Carriage drivers regale French Quarter tourists nightly with phantasmagoric tales of black magic, debauchery and murder.

Visitors stroll around the legendary cemeteries, known as “Cities of the Dead,” and enjoy picnic lunches amid grand but crumbling tombs that look like something from the fevered mind of Edgar Allan Poe.

In recent days, New Orleans has been riveted by an all-too-true tale of tragedy: A man chopped up his girlfriend and cooked her head and legs in a French Quarter garret above a voodoo temple this month before leaping to his death.

It is one of the ghastliest cases ever in a city drawn to the morbid.

In just about any other city, the spot where such horror took place might lie empty for years, regarded as cursed. But Midge Jones, a cemetery guide and enthusiast of the 19th-century voodoo queen Marie Laveau, said he has already inquired about renting the one-bedroom 1829 apartment, still cordoned off as a crime scene.
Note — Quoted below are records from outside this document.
Calculated properties

Within DFT-r2SCAN, a Zn atom (bonded to 4 O; 2.55 Å from the defect) at an O vacancy holding one H (charge -1; as H on metal; the missing O was bonded to 1 In, 1 Ga and 2 Zn; nearest metals Ga at 1.9 Å, Zn at 2.1 Å, In at 2.3 Å, Ga at 2.4 Å and Zn at 2.5 Å) in amorphous InGaZnO4 generated with a cooling rate of 270 K/ps (remark: not checked against measurements; a learned potential made the glass; metals trap two of the electrons, and in HSE06 such forms are almost never as stable as charge +1; without the cell's charged background, about 0.2 eV higher per unit of positive charge; with the core hole its sign may differ) is found to have a ΔEB(Zn 1s, initial state) with respect to the pristine-film Zn average of 0.44 eV and a change in the atom's initial-state Zn 1s binding energy on introducing the defect of 0.57 eV.
gaseous NiMe (name: methylnickel) was studied in binary-encounter-Bethe (BEB) theory on Hartree-Fock orbitals with an ωB97M-V threshold (remark: not checked against measurements; Hartree-Fock's electronic state may differ from DFT's), where its electron-impact ionization rate constant (Maxwellian EEDF, Te = 2 eV) equals 3.9e-16 m³/s, its electron-impact ionization rate constant (Maxwellian EEDF, Te = 3 eV) equals 2.3e-15 m³/s, its electron-impact ionization rate constant (Maxwellian EEDF, Te = 5 eV) equals 1.2e-14 m³/s and its electron-impact ionization rate constant (Maxwellian EEDF, Te = 10 eV) equals 5e-14 m³/s.
the appearance of Cd⁺ from gas-phase CdBr under electron impact (co-products: Br + 2 e⁻) was studied in r2SCAN-D4//ωB97X-D3(BJ) (remark: not checked against measurements), where its reaction threshold energy from thermochemistry at 0 K equals 10.57 eV.
A C atom (bonded to H, O and C) of gaseous butanal (gas phase, single molecule) was studied in RPBE ΔSCF on r2SCAN+rVV10 geometries, where its C 1s binding energy (referenced to the vacuum level, calibrated to one measured line) equals 293.44 eV and its C 1s BE shift from C with 4 bonded H neighbors in CH4 vapor equals 2.60 eV.
a supported Mo_6 cluster on NH2- and NH-covered β-Si3N4(10-10) (4.5 and 4.5 per nm², respectively) (not reacted with the substrate) was studied in r2SCAN+rVV10 (remark: this method missed its lab check; may include a change of the surface itself; a lower flat form between the capping groups may have been missed), where its energy of the heaped or upright form less the flat-lying form equals -3.25 eV.
Within PBE0-D3(BJ)//ωB97X-D3(BJ), the dissociative attachment process e + TaH4 → H⁻ + TaH3 in the gas phase (remark: not checked against measurements) is found to have a reaction threshold energy from thermochemistry at 0 K of 2.32 eV.
the reaction Ir(C2H4)2(acac)(g) + 35/4 O2(g) → Ir(s) + 7 CO2(g) + 2 CO(g) + 4 H2(g) + 7/2 H2O(g) (acac: acetylacetonate) was studied in CCSD(T) with measured sublimation enthalpies, where its enthalpy change of the reaction at 298 K equals -37.28 eV.
Within r2SCAN+rVV10, NiCp2 adsorbed on α-cristobalite SiO2(101) with 2.4 OSiMe3 and 2.4 OH per nm² (not dissociated, surface concentration 0.61E14 cm-2) (remark: not checked against measurements; one of several forms of this termination; at best metastable, as a reacted form is lower in r2SCAN+rVV10) is found to have an adsorption energy, negative when adsorption is favourable of -0.46 eV.
Within transition-state theory on r2SCAN+rVV10 (no better than guessing on published processes), the initial uptake of MoO2Cl2 after the inhibitor butylphosphonic acid (100 Pa; a layer with a one-molecule gap in each cell wherever it stays) on bare TiN(100) versus amorphous HfO2 with 6.7 OH per nm² (precursor at 10 Pa) (remark: this method missed its lab check on sticking probabilities; first steps on ideal surfaces, not a film's selectivity; one patch of a glass that a learned potential made; the limits are for a further step that takes 1 s or no time; this approach missed its lab check on selectivity; uptake on HfO2 is rough; uptake on TiN(100) is rough) is found to have a lower-bound log₁₀ uptake-rate ratio, TiN(100)/HfO2, at 250 °C of -5.0, a lower-bound log₁₀ uptake-rate ratio, TiN(100)/HfO2, at 400 °C of -4.9, a lower-bound log₁₀ uptake-rate ratio, TiN(100)/HfO2, at 550 °C of -4.4, a log10 of the TiN(100)/HfO2 uptake rate ratio, upper limit, at 250 °C of -2.2, a log10 of the TiN(100)/HfO2 uptake rate ratio, upper limit, at 400 °C of -1.9 and a log10 of the TiN(100)/HfO2 uptake rate ratio, upper limit, at 550 °C of -1.7.
gaseous LaCl2(SH)⁻ (doublet, anion of: dichloro(sulfanyl)lanthanum) was studied in ωB97X-D3(BJ), where its centre-to-ligand La–Cl distance equals 2.671 Å, its La–S distance equals 2.755 Å, its angle Cl-La-Cl equals 119 degrees, its smallest angle subtended at lanthanum by its chlorine and sulfur neighbours equals 110 degrees and its largest ∠Cl–La–S equals 116 degrees.
Within transition-state theory on r2SCAN+rVV10, (cyclopentadienyl)tris(dimethylamido)hafnium adsorbed on a full inhibitor layer of butylphosphonic acid (bound by BuPO3H2 + OH* → PC4H10O3* + H2O; 3.3 per nm²), less one molecule per cell, on amorphous HfO2 with 6.7 OH/nm² (in-plane cell area 1.19 nm²) (remark: not checked against measurements; one patch of a glass that a learned potential made; with estimated vibrations) is found to have an activation energy for molecular desorption from the Arrhenius equation at 250 °C of 1.10 eV, a log10 of the pre-exponential factor for molecular desorption in s⁻¹ at 250 °C of 19.1, a log10 of the molecular desorption rate constant in s⁻¹ at 150 °C of 6.0, a log10 of the molecular desorption rate constant in s⁻¹ at 250 °C of 8.5 and a log10 of the molecular desorption rate constant in s⁻¹ at 350 °C of 10.2.
Within DFT-HSE06, interstitial Pt in diamond cubic Si (Fd-3m) (neutral) (remark: from a small supercell, whose images affect the defect strongly) is found to have a d(Pt–Si) for the 6 closest Si atoms of 2.40 Å.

First-principles data

DFT-HSE06 predicts that the (11-20) face of Al4Co3 (space group R3m, no. 160) (4.1 Å thick film) has a density of states N(E) averaged over approximately EF ± 0.2 eV of 0.220 states/eV per atom, a spin polarisation near the Fermi level of 43.25 % and a maximum local spin moment of 2.055 μ_B. HSEsol predicts that a neutral Sr vacancy in Ba2SrNBi (space group P4/mmm) (30-atom cell) (remark: doubtful) has a total spin moment per cell of 2 μ_B. N12 gives Ag2CuFr3Sb2 (space group C2/m, no. 12) an elastic Debye temperature θD of 100.1 K. DFT-r2SCAN gives the (110) face of Ag2AlTi (space group P4/mmm, no. 123) (8.4 Å thick film) a density of states N(E) averaged over approximately EF ± 0.2 eV of 0.609 states/eV per atom, a spin polarisation near the Fermi level of 31.09 % and a maximum local spin moment of 1.511 μ_B. PBE0 predicts that neutral H in an interstitial position (H_{i}) in Mg3MnN3 (space group P-3, no. 147) (42-atom simulation cell) has a calculated largest Eg near the Fermi energy of 2.042 eV, a calculated HOMO-LUMO energy gap ΔEHL of 2.042 eV, a total spin moment per cell of 1 μ_B and a maximum local spin moment of 2.296 μ_B. DFT-HSE06 predicts that a neutral Be vacancy (V_{Be}) (10-fold site) in Be17Ta2 (space group R-3m, no. 166) (38-atom simulation cell) has a density of states N(E) averaged over approximately EF ± 0.4 eV of 0.160 states/eV per atom. DFT-r2SCAN predicts that P substituting for Sb (next to 4 Al) in In2Al3As3Sb2 (space group Imm2) (1 in 10) has a ΔE_sub of -0.79 eV. DFT-HSE06 gives CoCu (space group R-3m) a net magnetic moment μ of 0.92 μ_B/atom. SevenNet-0 (machine-learned potential) gives the (100) face of Ba4Bi2O (space group I4mm, no. 107) (13.0 Å thick film) a surface energy of 0.33 J/m². r2SCAN+SOC predicts that the (0001) surface of Cs2TaBr6 (space group P-3m1) (18.8 Å film) has a surface energy of 0.05 J/m². vdW-DF gives the (001) face of CaGeO3 perovskite (space group Pnma, no. 62) (7.9 Å thick film) an ionization potential (IP) of 6.10 eV. DFT-r2SCAN predicts that a neutral Mo vacancy in TaMoS3Se (space group P-3m1) (36-atom cell) has a density of states N(E) averaged over approximately EF ± 0.4 eV of 0.360 states/eV per atom. DFT-r2SCAN gives the (001) face of C2TcU (space group Pnma, no. 62) (5.5 Å thick film) a surface energy of 2.74 J/m². DFT-r2SCAN gives a neutral Cs vacancy in Cs2Li2ThSe4 (space group C2/m) (27-atom cell, from the pure elements) a defect formation energy of 3.65 eV. DFT-r2SCAN gives the (100) face of Nb5W2 (space group I4/mmm, no. 139) (8.0 Å thick film) an avg. NN distance rNN of 2.705 Å, a distance between the top and bottom atomic planes of the slab of 6.453 Å and a minimum nearest-neighbour distance of 2.591 Å. DFT-PBEsol gives Ni6P2Sr (space group P4/mmm, no. 123) a density of states N(E) averaged over approximately EF ± 0.4 eV of 1.144 states/eV per atom, a spin polarisation near the Fermi level of -4.55 % and a maximum local spin moment of 0.122 μ_B. MACE-MPA-0 (machine-learned potential) predicts that a neutral Sr vacancy in rock-salt SrS (space group Fm-3m) (32-atom cell, S-rich) has a defect formation energy of 0.75 eV. r2SCAN+rVV10 gives the (100) face of CsK2O4Os (space group I-4m2, no. 119) (16.0 Å thick film) a maximum local spin moment of 0.493 μ_B. HSE12s gives I at the Br position (I_{Br}) in BrInO4Sb2 (space group P4/mmm, no. 123) (1/4 substitution) a calculated largest Eg near the Fermi energy of 1.853 eV and a calculated HOMO-LUMO energy gap ΔEHL of 1.853 eV. DFT-PBEsol gives Ni substituting for Hf in Hf2Si (space group I4/mcm) (6.25% Ni) a density of states N(E) averaged over approximately EF ± 0.4 eV of 0.604 states/eV per atom. HSE03 predicts that the (11-20) face of As2Ga3InN2 (space group P3m1, no. 156) (3.6 Å thick film) has a calculated direct gap Eg,dir of 2.473 eV. r2SCAN+rVV10 gives neutral antisite Mo on the Pt sublattice (Mo_{Pt}) (site 3 of 5) in FeMoPt14 (space group P4/mmm, no. 123) (vs. pure elements, 32 atoms/cell) (remark: doubtful: it includes the strain energy of another functional's geometry) a defect formation energy of -0.98 eV. DFT-r2SCAN gives Fe at the Al position (Fe_{Al}) (site 1 of 3) in Al5NiPd4 (space group P4/mmm, no. 123) (1/20 substitution) a ΔE_sub of 1.63 eV. DFT (LDA) gives Bi at the Se position (Bi_{Se}) in Ag2BaGeSe4 (space group I222, no. 23) (1/16 substitution) a calculated HOMO-LUMO energy gap ΔEHL of 0.000 eV. DFT-r2SCAN gives the (110) surface of LaYAgZn (space group P4mm) (5.1 Å film) an avg. NN distance rNN of 2.941 Å, a distance between the top and bottom atomic planes of the slab of 2.806 Å and a minimum nearest-neighbour distance of 2.870 Å. DFT-r2SCAN predicts that the (010) face of Ga2SSeTe (space group Cm, no. 8) (9.7 Å thick film) has an EA of 3.75 eV. r2SCAN+rVV10 gives Au at the Ir position (Au_{Ir}) in Ir2TaZr (space group P4/mmm, no. 123) (1/16 substitution) a ΔE_sub of 1.20 eV. DFT-r2SCAN predicts that the (010) face of Mo2TaW (space group Imm2, no. 44) (6.7 Å thick film) has a calculated electronic band gap of 0.00 eV. rev-vdW-DF2 gives the (11-20) face of AgBa2LiP2 (space group P-6m2, no. 187) (8.9 Å thick film) an EA of 2.70 eV. DFT (LDA) gives a neutral Nb vacancy (V_{Nb}) in Nb6Sn6Sr (space group P6/mmm, no. 191) (vs. pure elements, 26 atoms/cell) (remark: doubtful: it includes the strain energy of another functional's geometry) a defect formation energy of 2.40 eV. DFT-r2SCAN predicts that In at the Sb position (In_{Sb}) (site 1 of 2) in BiCa8Sb5 (space group I-4, no. 82) (1/10 substitution) has a ΔE_sub of 1.00 eV. PET-OMat-S (machine-learned potential) gives a neutral Se vacancy (V_{Se}) (site 4 of 4) in Pt2Se8SnTi (space group C2/m, no. 12) (vs. pure elements, 24 atoms/cell) (remark: doubtful: it includes the strain energy of another functional's geometry) a defect formation energy of 0.84 eV.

“As long as it is cleaned up and painted, and (has) a new gas stove, I’ve got no problem with it,” the 64-year-old said.

According to police, Zackery Bowen, 28, strangled and dismembered 30-year-old Adriane “Addie” Hall on Oct. 5. Eleven days later, Bowen jumped to his death from a hotel roof with a suicide note in his pocket telling police about the killing. Police found Hall’s charred head in a pot, her arms and legs in the oven and her torso in the refrigerator.

For days, French Quarter residents have seemed unable to talk of anything else, in large part because the couple were so familiar.

They partied on Mardi Gras, drank at the best watering holes and knew every colorful character in the Quarter.

“Everybody seems to have known them one way or another,” said Amy O’Neal, while tending bar at a nightspot that sells absinthe and Transylvanian wine. “Everybody knows your business. The French Quarter is a small place.”

Bowen and Hall apparently got together the night Hurricane Katrina hit in August 2005, when Hall gave Bowen refuge in her French Quarter apartment. They defied the mayor’s order to evacuate, and fell in love. Bowen delivered groceries and meals by bicycle; Hall was described by friends as a poet and dancer, and worked in bars.

There is no suggestion the slaying had anything to do with voodoo. But some guides are already dropping the story into their yarns.